PAGE TEXT:
Start of Block

A Fighting Chance

Rick Schroder's character takes a hell of a pounding in his new movie. In his role as the film's writer, director and producer, Schroder had to roll with the punches as well.

Black Cloud started to form four years ago when Schroder -- the kid from Silver Spoons, and now a Scottsdale resident -- read an article about a Navajo boxing coach in northern Arizona. A recovering alcoholic, the coach was steering boys and girls toward the ring -- and away from substance abuse and gang violence. After spinning the story into a script, Schroder faced getting his project financed. Though his 25-year acting résumé includes 40-some films and 200 TV episodes -- most recently, three seasons on NYPD Blue -- Schroder had no directorial experience, and Black Cloud was, by industry standards, "not commercial enough."

"My agents make more money off of me when I act than if I start a new career as a writer/director," Schroder explains, "so they've got a financial incentive to see me fail."

So Schroder took his cause across the country, showing his screenplay to more than 20 Native American tribal councils -- and was repeatedly turned away.

"It was a long time," he says, "probably about six months, before I got my first partner."

That partner -- a tribe in Oklahoma -- called Schroder and said, "'We read this script, and we like what it says about our Indian people.'"

"They like it because it's truthful," Schroder explains. "It doesn't portray Native people as the noble red man. And it doesn't portray them as degenerate alcoholics. It shows their people as they are today. That there's social problems, there are cultural problems . . . this story is universal."

Other tribes followed, getting on board -- and making history. "Multiple tribes had never come together to fund a film," Schroder says. "We have three tribal governments and about 10 individual Indian investors."

Once Schroder had the money, he had no problem getting the names. He cast Russell Means -- star of Last of the Mohicans and, according to the L.A. Times, "the most famous American Indian since Sitting Bull and Crazy Horse" -- as the boxing coach. Schroder then recruited veteran boxing choreographer Jimmy Gambina, who trained Stallone for Rocky, De Niro for Raging Bull, and Jon Voight for The Champ -- which was 8-year-old Schroder's film debut.

End of Block

ACTION ITEM:
According to the article about the film Black Cloud, which boxing choreographer did Schroder recruit?

DATA RECORDS:
Start of Block

crystal & symmetry & case & theory & remark & result & experimental value \\
\hline
CuSiAsSe & No. 160 & - & hybrid DFT (HSE06) & doubtful & calculated smallest direct gap 0.244 eV & - \\
In3Al2GaSb6 & P31m & -0.75% biaxial strain in the (0001) plane & PBE0-1/3 & - & calculated smallest direct gap 1.998 eV; energy relative to the unstrained cell 1.329 meV/atom; mean in-plane stress, positive in tension -0.907 GPa & - \\
InBNP & P3m1 & at 2.5 GPa & hybrid DFT (HSE06) & - & calculated smallest direct gap 0.768 eV & - \\
ordered Cd$_{0.75}$Zn$_{0.25}$Se$_{0.75}$Te$_{0.25}$ & No. 6 & -2.4% biaxial strain in (010), no Poisson relaxation & hybrid DFT (HSE06) & - & calculated smallest direct gap 1.756 eV; energy relative to the unstrained cell 12.26 meV/atom; mean in-plane stress, positive in tension -2.961 GPa & - \\
gamma-Si3N4 & Fd-3m & +1.6% uniaxial strain along [001] & hybrid DFT (HSE06) & - & calculated smallest direct gap 4.624 eV & unstrained Si3N4 (cubic spinel, Fd-3m): band gap = 4.8 eV (powder, soft X-ray absorption and emission spectroscopy) \\
TiBaF$_{6}$ & No. 166 & +2.4% uniaxial deformation along [11$\bar{2}$0], cell otherwise fixed & evGW@r2SCAN & - & calculated smallest direct gap 11.01 eV & - \\
Cd4Hg2STe5 & P3m1 & +1% biaxial strain in the (0001) plane & M08-HX & - & calculated smallest direct gap 2.535 eV & - \\
Sr2AlO3H & I4mm & at 3 GPa & v2-sregTM & - & calculated smallest direct gap 4.412 eV & - \\
Cs$_{3}$SO$_{4}$Cl & No. 215 & - & MN15-L & - & calculated smallest direct gap 2.798 eV & - \\
BiMgSrH & No. 129 & - & DFT-LDA & - & calculated smallest direct gap 0.973 eV & - \\
CdBeSeTe & No. 25 & +1.5% [001] uniaxial strain & GLLB-SC & - & calculated smallest direct gap 1.785 eV & - \\
GeSb$_{2}$Se$_{4}$ & No. 166 & -2.25% uniaxial deformation along [0001], cell otherwise fixed & hybrid DFT (HSE06) & - & calculated smallest direct gap 0.241 eV & - \\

First-principles data

| formula | symmetry | case | theory | remark | result |
|---|---|---|---|---|---|
| Cd2TeSe | P-4m2 | P on Se's site | the study of a defect (r²SCAN+rVV10, against HSE06's band edges) | - | E_f(defect) at EF = (EV + EC)/2 for the most favorable chemical potentials 0.72 eV |
| SmZrF7 | P21 | - | G0W0 from r²SCAN | 4f levels left out | lowest direct Eg^QP (G0W0 from r2SCAN) 11.03 eV; difference between the direct and fundamental band gaps (G0W0 from r2SCAN) 0.04 eV |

End of Block

RESULT BELOW:
Jimmy Gambina